That these two already carry such baggage with them 15 minutes into the movie easily sets up Lance’s introduction for comedic relief — and no question, it is funny. He babbles happily through dinner topics of his and Maggie’s delayed Hawaii honeymoon, her recent affinity for scuba diving, and their efforts to get pregnant, paying no attention to Milo’s “is this guy for real?” expressions and comments along the way.

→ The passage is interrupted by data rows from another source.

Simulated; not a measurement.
{"formula": "CrSi2", "space_group": "P6_222", "property": "relaxed structure and ground state", "method": {"name": "AM05", "program": "VASP 6.6.1", "in_general": "The crystal is relaxed with density functional theory in VASP, a plane-wave PAW code, using AM05, a GGA functional, with spin. DFT starts from a learned potential's guess (PET-MAD or PET-OMat) where that lies near the starting structure, and from the starting structure too where the guess goes far. A few collinear magnetic orders are tried wherever a moment survives, and the relaxation keeps the starting symmetry unless such an order lowers it. All this is at 0 K, for perfectly ordered crystals, without zero-point energy, spin–orbit coupling, a Hubbard U or long-range dispersion forces. VASP gives the energies, forces and stresses, and our own optimiser moves the atoms and the cell, with the stress corrected for the finite cutoff."}, "values": {"volume_Å3_per_atom": 11.52, "density_g_per_cm3": 5.2, "formation_energy_eV_per_atom": -0.533, "band_gap_eV": 0.33, "least_direct_gap_eV": 0.53, "magnetic_order": "none"}, "structure": {"cell": {"a": 4.358, "c": 6.305}, "sites": [["Cr", "3c", 0.5, 0, 0], ["Si", "6i", 0.1664, 0.3328, 0]], "relaxed_in": "AM05", "starting_structure": "a measured one from the Crystallography Open Database", "before_relaxation": {"space_group": "P6_222", "cell": {"a": 4.422, "c": 6.351}, "sites": [["Cr", "3c", 0.5, 0, 0], ["Si", "6i", 0.1667, 0.3334, 0]]}}, "measured": ["Measured at an unlisted temperature: a = 4.422 Å and c = 6.351 Å (Arkiv foer Kemi, Mineralogi och Geologi, A 11, 1, 1934; COD 1010033). Cells that old were often given in kX units, and so may be 0.2% too short. The relaxed volume is 3.6% smaller. In the measured cell, the relaxed fractional coordinates put every atom within 0.01 Å of its measured place."], "notes_on_the_results": {"notes": ["Relaxed CrSi₂: space group P6_222, 9 atoms in the primitive cell, 11.52 Å³ per atom, 5.20 g/cm³", "Neighbours: Cr has 10 Si (4 at 2.45 and 6 at 2.52 Å) and 4 Cr at 3.03 Å. Si has 5 Si (2 at 2.45, 1 at 2.51 and 2 at 2.52 Å) and 5 Cr (2 at 2.45 and 3 at 2.52 Å).", "Formation energy: −0.533 eV per atom, from bcc Cr (space group Im-3m) and Si (space group Fd-3m).", "Magnetism: no moments survive from a start with parallel spins.", "Band gap (AM05): 0.33 eV, indirect, from L to M. The least direct gap is 0.53 eV, at L."]}, "run_times": {"this_calculation": ["VASP, AM05 single point, 3 runs (9 atoms): from 19 s (245 k-points) to 45 s (288 k-points) on 16 vCPUs, summing to 86 s.", "The learned potential PET-OMat, finite-difference Hessian to precondition DFT's relaxation (9 atoms): 10 s on 4 vCPUs (AMD EPYC).", "VASP, AM05 relaxation (9 atoms, 108 k-points, 4 steps): 43 s on 16 vCPUs (Intel Xeon).", "VASP, AM05 single point with band energies (9 atoms, 245 k-points, bands at 131 k-points): 46 s on 16 vCPUs (Intel Xeon).", "Together these used 47 vCPU-minutes."]}}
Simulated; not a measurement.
{"formula": "Y2Ru2Ge2C", "space_group": "C2/m", "property": "orbital make-up of the electronic states", "method": {"name": "r²SCAN, with Löwdin's projections of the states", "program": "our DFT code", "known_error": "In our tests on 61 crystals, our DFT code and VASP agreed within 0.05 eV on a centre and 1 point on a share nine times in ten, but another choice of orbitals often changes a share by 10 to 60% of itself, and typically moves a centre by 0.1 eV, or by 0.3 for an early metal's d and 0.7 for a metal's p."}, "notes": ["Our DFT code projects the states on free atoms' orbitals, made orthogonal by Löwdin's method, and our own script averages over energy, so counts and shares are approximate.", "A shell's centre is the mean energy of the middle 80% of its filled states, over all its element's atoms, and its marks are the means around their 10% and 90% points. Its count includes its share of the bonds, so a formally empty shell has one too.", "Energies are from the Fermi level, and states are counted down to −12 eV, or −17 for Y 4d, Ge 4s, Ge 4p and C 2p. A shell may have gaps between its marks, so its centre is a mean and needn't be a level. Weight in a distant band can pull a mark far out, and the centre too.", "Densities of states are of both spins, and are converged to about 5%, except beside narrow peaks and in dips. Those at the Fermi level are averaged over about 0.1 eV, so beside a steep edge they take in its tail.", "The rest of the states lies in shells that aren't named, such as most elements' outer s, or in no orbital, as between the atoms. Most metals' empty p shells aren't projected on, so their neighbours' counts and shares take in part of that weight.", "The d shell of Y is wide enough to take in part of the neighbours' states, so its weight in the filled states and at the Fermi level can be too high."], "structure": {"cell": {"a": 10.987, "b": 4.085, "c": 6.907, "beta": 127.93}, "sites": [["Y", "4i", 0.4389, 0, 0.7067], ["Ru", "4i", 0.1994, 0, 0.0944], ["Ge", "4i", 0.1568, 0, 0.6956], ["C", "2a", 0, 0, 0]], "relaxed_in": "r²SCAN", "starting_structure": "a calculated one from the Alexandria database"}, "values": {"filled_shells": {"Y 4d": {"electrons_per_atom": 2.0, "centre_eV": -2.73, "lower_mark_eV": null, "upper_mark_eV": -0.3}, "Ru 4d": {"electrons_per_atom": 7.3, "centre_eV": -3.09, "lower_mark_eV": -5.9, "upper_mark_eV": -1.0}, "Ge 4s": {"electrons_per_atom": 1.3, "centre_eV": -9.32, "lower_mark_eV": -10.3, "upper_mark_eV": -5.5}, "Ge 4p": {"electrons_per_atom": 2.9, "centre_eV": -3.38, "lower_mark_eV": -5.6, "upper_mark_eV": -1.3}, "C 2p": {"electrons_per_atom": 3.0, "centre_eV": -4.61, "lower_mark_eV": -5.6, "upper_mark_eV": -1.9}}, "states_at_the_fermi_level_per_eV_per_atom": 0.5, "mean_states_per_eV_per_atom_in_ranges_from_the_fermi_level": {"−1.5 to 0 eV": 0.5, "−0.3 to 0 eV": 0.53, "0 to 0.3 eV": 0.36, "0 to 1.5 eV": 0.45}, "shares_at_the_fermi_level_percent": {"Y 4d": 36, "Ru 4d": 36, "Ge 4p": 14, "C 2p": 5, "Ge 4s": 2, "the rest": 6}, "states_at_the_fermi_level_per_eV_per_atom_of_its_element": {"Y 4d": 0.64, "Ru 4d": 0.64, "Ge 4s": 0.028, "Ge 4p": 0.25, "C 2p": 0.17}}, "ground_state": {"method": "r²SCAN", "program": "our DFT code", "energy_above_hull_meV_per_atom": 0, "magnetic_order": "none"}, "notes_on_the_results": {"notes": ["Part of Y 4d lies far down, among the s bands, which pull its lower mark down to −8.3 eV, so that isn't given as a value.", "Within 1.5 eV of the Fermi level the density of states, per eV and atom and averaged over about 0.1 eV, is highest (0.71) at the upper end of that range. Within 1.5 eV of the Fermi level it is lowest (0.32) at +0.25 eV."]}, "run_times": {"this_property": ["Our DFT code, r²SCAN single point with density of states (7 atoms, 10×10×10 k-mesh, 19×19×19 k-mesh for the density of states): 53 s on 16 vCPUs (AMD EPYC)."]}}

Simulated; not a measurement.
{"formula": "ZrTe3O8", "space_group": "Ia-3", "property": "relaxed structure and ground state", "method": {"name": "revPBE+D3", "program": "dft", "in_general": "The crystal is relaxed with density functional theory in a plane-wave PAW code, using revPBE+D3, with spin. That is revPBE, a GGA functional, with the D3(BJ) correction for dispersion forces. DFT starts from a learned potential's guess (PET-MAD or PET-OMat) where that lies near the starting structure, and from the starting structure too where the guess goes far. A few collinear magnetic orders are tried wherever a moment survives, and the relaxation keeps the starting symmetry unless such an order lowers it. All this is at 0 K, for perfectly ordered crystals, without zero-point energy, spin–orbit coupling or a Hubbard U."}, "structure": {"cell": {"a": 11.216}, "sites": [["Zr", "8a", 0, 0, 0], ["Te", "24d", 0.2153, 0, 0.25], ["O", "16c", 0.1707, 0.1707, 0.1707], ["O", "48e", 0.0667, 0.133, 0.6116]], "relaxed_in": "revPBE+D3", "starting_structure": "a measured one from the Crystallography Open Database", "before_relaxation": {"space_group": "Ia-3", "cell": {"a": 11.308}, "sites": [["Zr", "8a", 0, 0, 0], ["Te", "24d", 0.2064, 0, 0.25], ["O", "16c", 0.1707, 0.1707, 0.1707], ["O", "48e", 0.0621, 0.138, 0.6035]]}}, "values": {"volume_Å3_per_atom": 14.7, "density_g_per_cm3": 5.67, "formation_energy_eV_per_atom": -1.568, "band_gap_eV": 3.68, "least_direct_gap_eV": 3.68, "magnetic_order": "none"}, "measured": ["Measured at an unlisted temperature: a = 11.308 Å (Zeitschrift für Kristallographie - New Crystal Structures 218, 293, 2003; COD 8100418). The relaxed volume is 2.4% smaller. In the measured cell, the relaxed fractional coordinates put every atom within 0.12 Å of its measured place."], "notes_on_the_results": {"notes": ["Relaxed ZrTe₃O₈: space group Ia-3, 48 atoms in the primitive cell, 14.70 Å³ per atom, 5.67 g/cm³", "Neighbours: Zr has 6 O at 2.09 Å [ZrO₆ octahedron]. Te has 4 O (2 at 1.91 and 2 at 2.17 Å, the nearest two 105° apart). O1 has 3 Te at 2.17 Å. O2 has 1 Te at 1.91 Å and 1 Zr at 2.09 Å (Te–O–Zr 136°).", "Formation energy: −1.568 eV per atom, from hcp Zr (space group P6_3/mmc), trigonal Te (space group P3_121) and O₂ molecules.", "Magnetism: no moments survive from a start with parallel spins.", "Band gap (revPBE+D3): 3.68 eV, direct, at Γ."]}, "run_times": {"this_calculation": ["The learned potential PET-MAD, first guess at the structure, which DFT may not use (48 atoms): 19 s on 4 vCPUs (AMD EPYC).", "revPBE+D3 single point, 2 runs (48 atoms): 17 s (4×4×4 k-mesh) and 26 s (3×3×3 k-mesh, spin-polarised) on 4 vCPUs (AMD EPYC).", "revPBE+D3 relaxation (48 atoms, 3×3×3 k-mesh, 7 steps): 8 s on 16 vCPUs (AMD EPYC).", "revPBE+D3 single point with band energies (48 atoms, 3×3×3 k-mesh, bands at 25 k-points): 19 s on 16 vCPUs (AMD EPYC).", "revPBE+D3 single point with band energies (48 atoms, 3×3×3 k-mesh, bands at 2 k-points): 10 s on 4 vCPUs (AMD EPYC).", "s-dftd3, D3 dispersion energies at several volumes (48 atoms): 1 s on 4 vCPUs (AMD EPYC).", "Together these used 12 vCPU-minutes."]}}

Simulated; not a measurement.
{"formula": "Cs3HgSn4", "space_group": "Pmmn", "property": "Bader charges", "method": {"name": "r²SCAN, with Bader's analysis of the density", "program": "our DFT code", "known_error": "In our tests on over 100 crystals, our DFT code's and VASP's mean charges of an element differed by 0.01 e in the median, and by about 0.3 e at most, in perchlorates, where our DFT code's match a calculation with all the electrons."}, "notes": ["A Bader charge is not an oxidation state: in a salt it's usually smaller, and in an alloy it also counts how the atoms share the space.", "Our own script averages the atoms' charges, and gives any maximum of the density on a bond between two like atoms of a non-metal or metalloid to those atoms.", "Electrons between the atoms, as in an electride, count as an atom's unless the density has a maximum there.", "The values leave out spin–orbit coupling."], "structure": {"origin_choice": 2, "cell": {"a": 7.599, "b": 14.128, "c": 6.621}, "sites": [["Cs", "2a", 0.25, 0.25, 0.0683], ["Cs", "4e", 0.25, 0.0141, 0.667], ["Hg", "2b", 0.25, 0.75, 0.8131], ["Sn", "4e", 0.25, 0.6301, 0.1656], ["Sn", "4f", 0.5438, 0.25, 0.5584]], "relaxed_in": "r²SCAN", "starting_structure": "a guess, made by putting other elements into another crystal's structure, and relaxing or resizing it with learned potentials"}, "values": {"mean_charges_e": {"Cs": 0.71, "Hg": -0.6, "Sn": -0.38}, "mean_basin_volumes_Å3": {"Cs": 44.8, "Hg": 35.2, "Sn": 46.3}}, "ground_state": {"method": "r²SCAN", "program": "our DFT code", "energy_above_hull_meV_per_atom": 22, "magnetic_order": "none"}, "run_times": {"this_property": ["Our DFT code, r²SCAN single point with Bader charges (16 atoms, 144 k-points): 52 s on 16 vCPUs (Intel Xeon)."]}}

It’s easy to laugh at Lance here — he’s basically portrayed as a simpleton who isn’t really even sitting at the same table as his “deeper” dinner companions. And as the film progresses, his bumbling persona continues to be mined for laughs. When asked by Maggie what his five-finger shoes are, he responds, “they’re a hybrid,” to which she shoots back, “of what?” “A hybrid of a shoe and a foot,” he says, matter-of-factly.
A lot of praise is given to Wiig and Hader for their incredible chemistry and improvisational skills, and rightfully so. But you have to give credit to Luke Wilson for getting more out of this simple supporting role than maybe anyone could. In The Skeleton Twins he makes you feel for the type of person that is so easily ridiculed or written off because he just found out why it’s nicer to say, “we’re getting pregnant” as opposed to “she.”
As Milo spends more time with Lance one-on-one, he begins to understand that he’s actually such a loving guy who Maggie clearly doesn’t deserve. She’s a terrible wife — dishonest, uncommunicative, and brooding — and as viewers we’re sympathetic toward her because she’s a protagonist and has relatable issues. Because of that, it would be natural to take it one step further and shrug Lance’s feelings off because he’s such a “dude” who probably doesn’t even have them to begin with.
So it’s impressive, then, that through the film’s writing and Wilson’s casual-but-impactful acting style, we become empathic with Lance’s plight, and more impressive that he even has a plight to begin with. It’s almost laughable to feel for him, but only if you trip into the pitfall of labeling him as one-dimensional.
Clearly Lance is not the focal point of The Skeleton Twins, but in a ridiculous way, he might be the film’s hero. Although he seemingly lacks the qualities that make Maggie and Milo witty, dynamic, intelligent people, in reality all that he lacks is their flaws. He’s kind and caring, almost to a fault. He doesn’t lash out at people or fuss over meaningless nonesense. He knows what he likes and sticks to it.
Maybe he’s “boring,” but he isn’t any less of a person than they are. In fact, in a strange way, he’s more complete than they ever will be. Kudos to Luke Wilson for giving us a dudebro we can just appreciate without any snark. Perhaps we all need a little Lance in our lives.